Here in Quebec, a new Christmas film just came out. Called Babine, it is based on the stories told by a very famous storyteller (yes, this is a culture where traditional storytellers can become big stars). The stories are a mix of archetypal myths, local legends, and melodrama and are set in a real village, but in a imaginary time. The main character is the village fool, who is wrongly accused of burning down the village church. Other characters include the woman who has been pregnant for twenty years, the farmer who raises flies, the Old Priest and the New Priest (the villain).
What I find so interesting about the film and the stories (some of which I have heard) is that they are so clearly ways of imagining an ideal (time-out-of-time) local world. Quebec has worked very explicity towards greater openness, and twoards promoting immigration. As in many places, this has created tensions around who is a Quebecer and what Quebec culture means. But as much as Babine explicitly imagines a settled, French-Catholic interpretation of what is Quebec by focusing on the village and church as opposed to the hunting camp or river (and certainly not to the Algonquin village), it also does some less insidious cultural work. This kind of story, where grand myths play out in a real local place, helps people re-imagine belonging to somewhere in particular. In a post-modern reality of balancing multiple identities, it provides a simple pre-modern idea of belonging to where you are. Furthermore, it suggests that great human dramas and inspirations come from those places, and belong to them even as they develop universal themes.
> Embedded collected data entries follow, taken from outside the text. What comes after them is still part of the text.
Compound	Symmetry	Case	Functional	Remark	Harmonic frequency ω [cm^-1]
4H-SiC	P63mc	O on C's site next to interstitial O, 4H polytype, charge +2, Cs symmetry, local vibrational mode: the 2nd highest of 2, in a phonon gap	HSE06 at r2SCAN's lattice	its lab check passed, but had no case like this	655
DFT results

1. single Co adatom on 1 ML pseudomorphic Au/Ru(0001): DFT (PBEsol) (remark: not checked against measurements; the added element's arrangement is assumed) lowest hopping diffusion barrier 0.101 eV
2. one K atom on free-standing graphene with a divacancy whose 4 rim atoms are each terminated by one H: RPBE on r2SCAN+rVV10 geometries (remark: not checked against measurements) out-of-plane migration barrier through the layer from the landing site 4.28 eV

Simulation summary

compound	space group	theory	result
Hf4N3	C2/m	DFT (r2SCAN)	interband ε_2 at 3 eV 8.6; interband ε_2 at 5 eV 8.2
Na2SrUF8	I-4m2	r2SCAN+U	number of 6d electrons per uranium atom in filled states 1.1; band center ε_6d − E_VBM of occupied U states -5.49 eV; number of 5f electrons per uranium atom in filled states 2.6; band center ε_5f − E_VBM of occupied U states -1.06 eV; number of 2p electrons per fluorine atom in filled states 5.6; band center ε_2p − E_VBM of occupied F states -4.43 eV
YAgAs2	Pnma	DFT (r2SCAN)	main component V_zz of the EFG tensor at Y 4.39 ×10²¹ V/m²; yttrium electric field gradient (EFG) asymmetry parameter 0.15; main component V_zz of the EFG tensor at Ag 0.32 ×10²¹ V/m²; silver electric field gradient (EFG) asymmetry parameter 0.41
Au2GeBi2	P-1	DFT (r2SCAN)	number of 6s electrons per bismuth atom in filled states 1.9; bismuth 6s band centre (filled states only, Fermi level at zero) -10.92 eV; number of 6p electrons per bismuth atom in filled states 3.1; bismuth 6p band centre (filled states only, Fermi level at zero) -3.01 eV
La2RhSn6	Amm2	DFT (r2SCAN)	total DOS at the Fermi energy calculated with SOC 0.45 per eV per atom
Pt2O3	Cmmm	DFT (r2SCAN)	interband ε_2 at 3 eV 9.5; interband ε_2 at 5 eV 4.4
Nb2CSe2	R-3m	r2SCAN+rVV10	resistivity–mean free path product along the worst axis 175 ×10⁻¹⁶ Ω m²
GdYRu2Si4	Pm	DFT (r2SCAN)	main component V_zz of the EFG tensor at Gd 2.68 ×10²¹ V/m²; gadolinium electric field gradient (EFG) asymmetry parameter 0.16; unsigned quadrupole coupling constant (QCC) of Gd 82.2 MHz; highest Gd NQR frequency 41.3 MHz; main component V_zz of the EFG tensor at Y 1.47 ×10²¹ V/m²; yttrium electric field gradient (EFG) asymmetry parameter 0.68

Formula & Symmetry & System & Method & Surface energy [J/m²] \\
\hline
CuIn$_{2}$Se$_{4}$ & I$\bar{4}$ & (102) slab & r2SCAN+rVV10 & 0.52 \\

Compound & Symmetry & Case & Method & Remark & Result \\
\hline
AuInO₃ & C2/c, No. 15 & biaxially strained by -3% in the (010) plane & DFT (PBE) & doubtful & reciprocal of the direction-averaged inverse hole effective mass 1.165 m_0 \\
ordered Ga₀.₅Al₀.₅As & P3̄m1, No. 164 & - & r2SCAN meta-GGA & without LO-TO splitting & top zone-centre optical mode 285 cm-1 \\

Calculated properties

As measured, the (110) surface of GaSb (F-43m) has an ionisation energy of 4.76 eV (single crystal, (110) face, photoelectric threshold). Calculations on the (110) surface plane of gallium antimonide (8.6 Å thick) with PBE+D3(BJ) yield an ionization potential of 4.51 eV.
Calculations on the (110) surface plane of MnKCsH6 (space group F-43m) (12.0 Å thick) with GGA-PBEsol yield an ionization potential of 5.01 eV.
Calculations on a free-standing 2D crystal of CdCaBr4 (space group C2/m) (thickness 1 layer) with LDA yield an ionization potential of 7.58 eV.
Calculations on the (11-20) surface plane of Al2NP (space group R3m) (10.3 Å thick) with GGA-PBEsol yield an ionization potential of 4.90 eV.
r²SCAN on r²SCAN+rVV10 geometries run on Si0.5Ge0.5(100)(2×1) surface with one hydrogen atom bonded to each end of every dimer, surface Ge atom (bonded to H and 2 Ge, and to Ga of the adsorbate; 0.2 Å above the adsorbate-free surface's top heavy atom) beside reacted GaMe3 (split into C2H6Ga (on Ge) and CH3 (on Si)), coverage 0.82 per nm² (remark: one random arrangement of the alloy; other products may be lower) finished: ground-state Bader charge of Ge = 0.14 e, Bader charge on Ge in the core-hole state, including the charge of the hole = -0.09 e
r2SCAN run on extra ruthenium atom in a borosilicate glass with four B to 15 Si atoms, charge +1, mean over cells (remark: the glass is a bond-switching model) finished: Q_Bader(Ru) at the initial minimum of the migration path = 0.80 e, net spin moment at the start of migration = 3 μ_B, minimum Ru–neighbour separation at the beginning of the migration path = 2.42 Å, network deformation energy of the glass in the initial configuration of the diffusion hop = 0.46 eV
r²SCAN on r²SCAN+rVV10 geometries run on O(2×2)/Ru(0001) surface with hcp-site O at 1/4 ML coverage, N atom (bonded to 3 F, and to Ru of the surface) of intact adsorbed NF3, coverage 0.99 per nm² (remark: at best metastable, as a reacted form is lower) finished: ground-state Bader charge of N = 0.77 e, Bader charge on N in the core-hole state, including the charge of the hole = 0.33 e, gain in QTAIM electron population of the adsorbate due to the core hole (exaggerates the charge transfer) = 1.01
r²SCAN+rVV10 run on HfO2 in the tetragonal P42/nmc structure with La replacing 3.12% of the cations and F replacing 1.56% of the anions, stress-free, one quasi-random Hf31LaO63F cell (remark: this method missed its lab check) finished: ΔE relative to the polar Pca2_1 phase = 71.9 meV per formula unit
HSE06 on r²SCAN geometries run on amorphous In-Ga-Zn oxide (In:Ga:Zn = 3:1:2), Zn atom (neighbours O at 1.92, 2.00, 2.05 and 2.05 Å; H at 1.90 Å; nearest metal Ga at 3.00 Å; 1.9 Å from the defect) at interstitial H (charge 0; as H on metal; nearest metals Zn at 1.9 Å, In at 2.1 Å, In at 2.4 Å, Zn at 2.8 Å and In at 3.3 Å) (remark: a learned potential made the glass; the structure isn't a minimum in HSE06; the isotropic part lacks core polarization; this form is never the stable one in HSE06) finished: zinc-67 isotropic hyperfine constant = -28.3 MHz, smallest-magnitude ⁶⁷Zn A-tensor principal component = -19.0 MHz, intermediate-magnitude principal component of the zinc-67 hyperfine interaction = -29.4 MHz, largest-magnitude ⁶⁷Zn A-tensor principal component = -36.6 MHz
ωB97M-V without VV10//ωB97X-D3(BJ) run on gaseous TiCpCl2, name: dichloro(cyclopentadienyl)titanium (remark: not checked against measurements) finished: α_iso (static, electronic) = 16.6 Å^3
r²SCAN-D4//ωB97X-D3(BJ) run on gas-phase silylation Cu(dmap)2 + SiH4 → Cu(SiH3)(dmap) + Hdmap, Hdmap: 1-dimethylamino-2-propanol, dmap: 1-dimethylamino-2-propoxide (remark: not checked against measurements; the saddle lies below the separated products) finished: H(TS) − H(separated reactants) at 298 K on the doublet (S = 1/2) surface = 82.1 kJ/mol
r2SCAN run on wurtzite ZnO with Mg on 16.7% of the cation sites, (0001) film at -2% biaxial strain, one quasi-random Zn40Mg8O48 cell (remark: the same calculation in r2SCAN+rVV10 missed its lab check) finished: high-frequency dielectric constant perpendicular to the c axis = 3.91, electronic contribution-only relative permittivity ε∞,33, 3 ∥ c = 4.05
First-principles data

crystal & symmetry & system & theory & remark & result \\
\hline
CuS$_{2}$ & No. 58 & r2SCAN cell and atomic positions, with b > a > c & LAK & - & ballistic-limit conductance per cross-sectional area, current crossing the (001) plane 0.578 ×10¹⁵ S/m²; ballistic-limit conductance per cross-sectional area, current crossing the (100) plane 0.711 ×10¹⁵ S/m²; ballistic-limit conductance per cross-sectional area, current crossing the (010) plane 0.493 ×10¹⁵ S/m²; ballistic-limit conductance per cross-sectional area, current crossing the (110) plane 0.663 ×10¹⁵ S/m²; ballistic-limit conductance per cross-sectional area, current crossing the (101) plane 0.609 ×10¹⁵ S/m²; ballistic-limit conductance per cross-sectional area, current crossing the (011) plane 0.578 ×10¹⁵ S/m² \\
wurtzite Al0.75Sc0.25N with Ga on 33.3% of the cation sites & - & stress-free, one quasi-random Al20Ga16Sc12N48 cell & DFT-LDA & the same calculation in HSE06 missed its lab check & calculated bandgap (counting any defect levels) 3.32 eV \\
monoclinic HfO$_{2}$ of space group P21/c doped with Al (12.5% of cation sites) and Ti (6.25% of cation sites), compensated by vacancies on 3.12% of O sites & - & zero stress, one Hf$_{26}$Al$_{4}$Ti$_{2}$O$_{62}$ special quasirandom structure (SQS) & DFT-LDA & not checked against measurements; the polar phase is strongly distorted & energy difference from the polar Pca2_1 phase, E − E(Pca2_1) -64.4 meV per formula unit \\
Na–As pair (neutral atoms, isolated) & - & μ < 0 if As is δ−, lowest-energy electronic solution found & scalar-relativistic r2SCAN & - & dipole moment at R = 1.1 Å -5.02 D; dipole moment at R = 1.2 Å -5.11 D; dipole moment at R = 1.3 Å -5.15 D; dipole moment at R = 1.4 Å -5.17 D; dipole moment at R = 1.5 Å -5.20 D; dipole moment at R = 1.6 Å -4.47 D \\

Of course many people don’t want to go and live in villages. And people who live in villages are also connected to other people in many places, telling stories and making myths and negotiating complexity. Quebec and Canada are more diverse and urbanized than ever, with all the complexity and promise that that implies. But as the trope of the network society loses its luster amid financial collapse and postmodern ennui, films and stories like Babine are imagining the local as the place to belong. We should attend to the promise – and pitfalls – of this cultural turn.